Why you can’t rely on CPF checks for digital identity verification in Brazil

Why you can’t rely on CPF checks for digital identity verification in Brazil



As the global economy’s transformation accelerates those that do not keep pace with this digitization will leave themselves vulnerable to fraudsters who are getting more sophisticated and taking advantage of those who are falling behind. Ironically, despite being recognized as the second most advanced country in the world by the World Bank in terms of digitalization of public service structures, Brazil is vulnerable. What’s the issue, you ask? Identity verification.

The very concept of an identity document is a complex issue in Brazil (and Latin America as a whole). This is because Brazilian citizens are issued multiple documents over their lifetime, with each state they reside in requiring different models of documentation. Due to its status as the most common form of documentation, essential for Brazilians for a variety of activities, including opening a bank account, filing taxes, purchasing property and even making purchases online, we are going to be focusing on the CPF (Cadastro de Pessoas Físicas) number in this blog. Specifically, the limitations of CPF checks in the identity verification process – and the prevalence of CPF fraud leaving consumers and businesses across Brazil vulnerable, especially when they lack the data necessary to prevent it.

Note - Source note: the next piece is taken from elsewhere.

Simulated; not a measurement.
{"formula": "Ba5In2O2", "space_group": "C2/m", "property": "relaxed structure and formation energy", "method": {"name": "r²SCAN+rVV10", "program": "dft", "known_error": "On compounds with a large volume per atom in our tests, it missed measured formation enthalpies by 0.06 eV per atom and volumes by 1.7% on average. Its competing phases and elements may have used any of our builds. Put on one zero, their energies agreed within 0.13 meV per atom in nine of ten, but about one magnetic run in fifty ended in another state."}, "notes": ["A learned potential took the relaxation's first steps, and DFT finished it. No distortion of lower symmetry was looked for, except any that an order of spins or orbitals brings, so the crystal may be unstable against one.", "The hull is built from a list of measured and predicted phases of these elements, in the same method. Most of those were relaxed by a learned potential and then loosely by DFT, which in a few left the potential's cell as it was.", "The states at the Fermi level are averaged over about 0.1 eV.", "A label such as Ba1 counts that element's sites, in the structure's order.", "The formation energy is relative to bcc Ba, fcc In and O₂ molecules.", "Our list of phases has no other structure of this formula, so none was compared."], "structure": {"cell": {"a": 14.38, "b": 5.868, "c": 7.329, "beta": 97.22}, "sites": [["Ba", "2a", 0, 0, 0], ["Ba", "4i", 0.1567, 0, 0.566], ["Ba", "4i", 0.3302, 0, 0.0689], ["In", "4i", 0.4377, 0, 0.6396], ["O", "4i", 0.1682, 0, 0.9028]], "relaxed_in": "r²SCAN+rVV10", "before_relaxation": {"source": "a calculated one from the Alexandria database", "space_group": "C2/m", "cell": {"a": 14.631, "b": 5.999, "c": 7.445, "beta": 97.59}, "sites": [["Ba", "2a", 0, 0, 0], ["Ba", "4i", 0.1559, 0, 0.5646], ["Ba", "4i", 0.3306, 0, 0.0675], ["In", "4i", 0.4373, 0, 0.64], ["O", "4i", 0.168, 0, 0.9022]]}}, "values": {"formation_energy_eV_per_atom": -1.503, "energy_above_hull_meV_per_atom": 61, "cohesive_energy_eV_per_atom": 3.96, "band_gap_eV": 0.0, "states_at_fermi_level_per_eV_per_atom": 0.42, "unenhanced_sommerfeld_coefficient_mJ_per_K2_per_mol_of_atoms": 1.0, "density_g_per_cm3": 5.13, "volume_Å3_per_atom": 34.09, "magnetic_order": "none", "dimensions_of_bonding": 3, "is_polar": false, "nearest_neighbours_Å": {"Ba–O": 2.45, "In–In": 2.88}, "neighbours": {"Ba1": "2 O at 2.61 Å (180° apart)", "Ba2": "1 O at 2.45 Å and 2 In at 3.49 Å", "Ba3": "3 O (1 at 2.49 and 2 at 2.94 Å) and 2 In at 3.68 and 3.73 Å [BaO₃, flat, with angles of 92 and 172°]", "In": "1 In at 2.88 Å and 4 Ba (2 at 3.49, 1 at 3.68 and 1 at 3.73 Å)", "O": "5 Ba (3 at 2.45 to 2.61 and 2 at 2.94 Å)"}, "shortest_distances_of_other_pairs_Å": {"Ba–Ba": 3.79}, "lowest_mixture_of_other_formulas": [{"formula": "Ba11In6O3", "space_group": "I4/mcm", "share_of_atoms": 0.556, "formation_energy_eV_per_atom": -1.245, "structure_is_from": "the Materials Project"}, {"formula": "Ba3InO", "space_group": "Pm-3m", "share_of_atoms": 0.278, "formation_energy_eV_per_atom": -1.438, "structure_is_from": "OQMD"}, {"formula": "BaO", "space_group": "Fm-3m", "share_of_atoms": 0.167, "formation_energy_eV_per_atom": -2.831, "structure_is_from": "the Materials Project"}], "energy_above_that_mixture_meV_per_atom": 61}, "notes_on_the_results": {"notes": ["Through its 2 O, Ba1 shares corners with 8 Ba (Ba–O–Ba 89 to 135°). Through its 1 O, Ba2 shares corners with 4 Ba (Ba–O–Ba 94 to 116°). Through its 3 O, Ba3 shares edges with 2 Ba, and corners with 8 Ba (Ba–O–Ba 89 to 172°). That count leaves out In.", "The relaxed crystal is itself among the listed phases, one from Alexandria.", "No moments survive from a start with parallel spins."]}, "run_times": {"relaxation_and_ground_state": ["The learned potential PET-MAD, first guess at the structure, which DFT may not use (9 atoms): 17 s on 4 vCPUs (AMD EPYC).", "r²SCAN+rVV10 single point, 2 runs (9 atoms): 12 s (120 k-points, light settings) and 43 s (36 k-points, spin-polarised) on 4 vCPUs (AMD EPYC).", "r²SCAN+rVV10 single point, 2 runs (9 atoms): 8 s (120 k-points, spin-polarised, light settings) and 12 s (320 k-points) on 16 vCPUs (AMD EPYC).", "r²SCAN+rVV10 relaxation (9 atoms, 162 k-points, 6 steps): 26 s on 16 vCPUs (AMD EPYC).", "r²SCAN+rVV10 single point with band energies (9 atoms, 162 k-points, bands at 236 k-points): 14 s on 16 vCPUs (AMD EPYC).", "Together these used 21 vCPU-minutes."]}}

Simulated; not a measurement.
{"formula": "BiCuO3", "space_group": "Pnma", "property": "electronic permittivity and Born charges", "method": {"name": "HSE06 perturbation theory, with the ions held, on the structure from r²SCAN", "program": "dft", "known_error": "In our tests of HSE06 on 19 crystals without moments, the electronic permittivity was typically 2% from the measured one, and at worst 35% too low."}, "notes": ["Those differ slightly, which adds to the error of any difference between the runs, and can by itself fail a check.", "The indices and the reflectance, at normal incidence, hold well below the gap and above the vibrations, and the polarisability is by Clausius and Mossotti's relation. A single permittivity is a mean over directions, and the single index and the reflectance follow from the mean electronic permittivity. The principal indices are listed lowest first, and the birefringence is their spread.", "Tensors have x along a and y in the plane of a and b, and a Born tensor is that of the atom at its site's listed position, with a row for each direction of the field. An element's sites are numbered in the structure's order.", "The structure's stability wasn't tested in HSE06.", "The values leave out spin–orbit coupling.", "The remaining notes are on the crystal's structure and ground state.", "r²SCAN binds monovalent Cu in oxides too weakly against divalent Cu and the metal, by about 0.1 eV for each Cu atom in our test against measurement. So it makes Cu₂O unstable against CuO and Cu, though the real one is stable.", "r²SCAN puts Cu's and Ag's filled d levels too high, so such a compound's gap is typically 0.8 to 1.5 eV too narrow, and can close."], "caution": "Some of these results are doubtful; see the notes after them.", "values": {"electronic_permittivity": 6.52, "refractive_index": 2.55, "principal_refractive_indices": [2.337, 2.612, 2.699], "birefringence": 0.361, "reflectance_below_the_gap": 0.191, "electronic_polarisability_Å3_per_formula_unit": 11.2, "electronic_permittivity_tensor": [[6.82, 0, 0], [0, 7.28, 0], [0, 0, 5.46]], "born_charges_e": [{"site": "Bi", "mean": 4.33, "tensor": [[3.89, 0, -2.25], [0, 4.73, 0], [-1.48, 0, 4.35]]}, {"site": "Cu", "mean": 1.72, "tensor": [[2.26, -0.19, -0.71], [-0.39, 1.84, -0.57], [-0.58, 0.29, 1.06]]}, {"site": "O1", "mean": -1.77, "tensor": [[-1.64, 0, 0.12], [0, -2.68, 0], [0.17, 0, -0.99]]}, {"site": "O2", "mean": -2.14, "tensor": [[-2.26, 0.3, 1.0], [-0.51, -1.95, -1.06], [-0.02, -0.97, -2.21]]}]}, "structure": {"cell": {"a": 8.892, "b": 6.124, "c": 5.299}, "sites": [["Bi", "4c", 0.1832, 0.25, 0.5123], ["Cu", "4a", 0, 0, 0], ["O", "4c", 0.4266, 0.25, 0.6507], ["O", "8d", 0.1701, 0.4963, 0.8163]], "relaxed_in": "r²SCAN", "starting_structure": "a calculated one from the Alexandria database"}, "ground_state": {"method": "r²SCAN", "program": "dft", "energy_above_hull_meV_per_atom": 28, "magnetic_order": "none"}, "notes_on_the_results": {"notes": ["The field's k-mesh was a little too coarse. So HSE06's response is corrected by two thirds of the change that r²SCAN shows from that mesh to a converged one, since HSE06's electronic permittivity changed by about that share in our tests. Uncorrected, the mean electronic permittivity is 6.34.", "Where the gap without exact exchange is narrow or closed, as it is here, HSE06's electronic permittivity can be far off. In our test on PbS, as HSE06 relaxed it, it was 24% too low.", "The remaining notes are on the crystal's structure and ground state.", "The crystal's relaxation moved far from the starting structure."]}, "run_times": {"this_property": ["HSE06 single point (20 atoms, 36 k-points): 31 s on 16 vCPUs (AMD EPYC).", "HSE06 DFPT permittivity and Born charges with their ground state (20 atoms, 36 k-points): 25 min on 32 vCPUs (AMD EPYC).", "r²SCAN DFPT permittivity and Born charges with their ground state (20 atoms, 36 k-points): 2.4 min on 16 vCPUs (AMD EPYC).", "r²SCAN DFPT permittivity and Born charges with their ground state (20 atoms, 90 k-points, further k-points of its own for the field's response): 30 s on 16 vCPUs (AMD EPYC).", "Together these used 14 vCPU-hours."]}}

Before we examine the importance of dynamic data in digital identity verification processes, let’s first break down and define the issue at hand: CPF fraud and the limitations of CPF checks.

What is a CPF number?

Cadastro de Pessoas Físicas (Portuguese for “Natural Persons Register”), or the CPF number, is a unique identification number that is assigned to each resident of Brazil. Issued by the Federal Revenue Bureau, a CPF number consists of 11 digits.

In some ways, the CPF number is similar to the US Social Security Number (SSN) as it is used to trace an individual’s financial activities, such as banking, credit history, taxes, pension contributions and so forth. However, unlike the SSN in the US or a Social Insurance Number (SIN) in Canada, the CPF is not confidential. Indeed, as mentioned above, the CPF number is often requested for multiple activities in Brazil – from buying groceries, renting a car and, in some cases, logging in to public Wi-Fi.

Identity theft and CPF fraud in Brazil

Identity fraud across Latin America has been an issue for some time. From January to November 2022, Brazilians suffered more than 3.6 million identity fraud attempts, which represents one every eight seconds.

While identity theft is a global problem, there is one element to identity theft that is unique to Brazil: the CPF number.

As the most common form of identification in the country, it is no wonder that CPF numbers feature so prominently in fraudulent schemes in Brazil. In fact, security intelligence reports from years back recognize the growing problem, naming CPF fraud as the favored fraud over traditional credit card fraud due to CPF numbers not being readily available for their holders to track. Indeed, while credit card transactions and statements can be readily accessed online, CPF activity is near impossible to monitor. A fraudster can easily steal an individual’s CPF number (as mentioned earlier – they’re not exactly confidential), obtain a loan or make a purchase on behalf of a legitimate CPF holder, incurring debt in the victim’s name.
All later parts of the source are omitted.